Fontana Unified School District police purchased 14 of the Colt LE6940 rifles last fall, and they were delivered the first week of December — a week before the Connecticut school shooting. Over the holiday break, the district's 14 school police officers received 40 hours of training on the rifles. Officers check them out for each shift from a fireproof safe in the police force's main office.

Fontana isn't the first district to try this. Other Southern California districts also have rifle programs — some that have been in operation for several years. Fontana school police Chief Billy Green said he used money from fingerprinting fees to purchase the guns for $14,000 after identifying a "critical vulnerability" in his force's ability to protect students. The officers, who already wear sidearms, wouldn't be able to stop a shooter like the one in Connecticut, he said Wednesday.

"They're not walking around telling kids, 'Hurry up and get to class' with a gun around their neck," the chief said. "Parents need to know that if there was a shooter on their child's campus that was equipped with body armor or a rifle, we would be limited in our ability to stop that threat to their children."

Some parents and students, however, reacted with alarm to the news that school resource officers were being issued the rifles during their shifts.
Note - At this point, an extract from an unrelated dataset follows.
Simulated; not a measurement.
{"formula": "NbPt5Al", "space_group": "P4/mmm", "property": "plasma frequency and Fermi velocity", "method": {"name": "r²SCAN", "program": "The DFT code and BoltzTraP2 26.3.1", "known_error": "In our tests on 28 metals, its plasma frequencies missed the measured ones by 13% in the median and were mostly too high, most of all in the magnets Fe and FeSn, at 1.7 and 2.6 times the measured."}, "notes": ["BoltzTraP2 interpolated the bands from 440 irreducible k-points. The sums over the Fermi surface are at 300 K, without spin–orbit coupling. The plasma frequency is Drude's, unscreened. All electrons are taken to have one mean free path λ, which isn't calculated. Correlations that make electrons heavier are left out."], "values": {"plasma_frequency_eV": 3.22, "rms_fermi_velocity_1e5_m_per_s": 5.38, "resistivity_times_mean_free_path_1e-16_ohm_m2": 30.8, "lowest_plasma_frequency_eV": 2.32, "highest_plasma_frequency_eV": 3.58, "resistivity_times_mean_free_path_along_best_axis_1e-16_ohm_m2": 24.3, "resistivity_times_mean_free_path_along_worst_axis_1e-16_ohm_m2": 65.8}, "structure": {"cell": {"a": 3.999, "c": 6.935}, "sites": [["Nb", "1a", 0, 0, 0], ["Pt", "1c", 0.5, 0.5, 0], ["Pt", "4i", 0, 0.5, 0.2792], ["Al", "1d", 0.5, 0.5, 0.5]], "relaxed_in": "r²SCAN", "starting_structure": "a calculated one from the Alexandria database"}, "ground_state": {"method": "r²SCAN", "program": "dft", "energy_above_hull_meV_per_atom": 12, "magnetic_order": "none"}, "notes_on_the_results": {"notes": ["The plasma frequency is 3.58 eV in the ab plane and 2.32 along c, with a root mean square of 3.22. On their own k-mesh, these sums have 0.22 states per eV and atom at the Fermi level.", "The resistivity times λ is 24.3 × 10⁻¹⁶ Ω m² in the ab plane and 65.8 along c, with a harmonic mean of 30.8."]}, "run_times": {"this_property": ["r²SCAN single point with band energies, 2 runs (7 atoms, 384 k-points): 13 s (bands at 75 k-points) and 14 s (bands at 192 k-points) on 4 vCPUs (AMD EPYC).", "r²SCAN single point with band energies, 3 runs (7 atoms, 384 k-points): from 8 s (bands at 440 k-points) to 10 s (bands at 320 k-points) on 16 vCPUs (AMD EPYC), summing to 28 s.", "BoltzTraP2, band interpolation and Boltzmann transport, 3 runs (7 atoms, 5 bands): from 8 s (440 irreducible k-points) to 10 s (192 irreducible k-points) on 4 vCPUs (Intel Xeon), summing to 28 s.", "Together these used 11 vCPU-minutes."]}}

The officers split their time among 44 schools in the district and keep the rifles in a safe at their assigned school or secured in their patrol car each day before checking the weapon back in to the school police headquarters each night.

Only sergeants trained for years to use the rifles are authorized to check out the rifles from the police armory, where they are kept.

Still, James Henriquez, 16, a sophomore who just enrolled at Fontana High School this week after moving from Texas, was wary.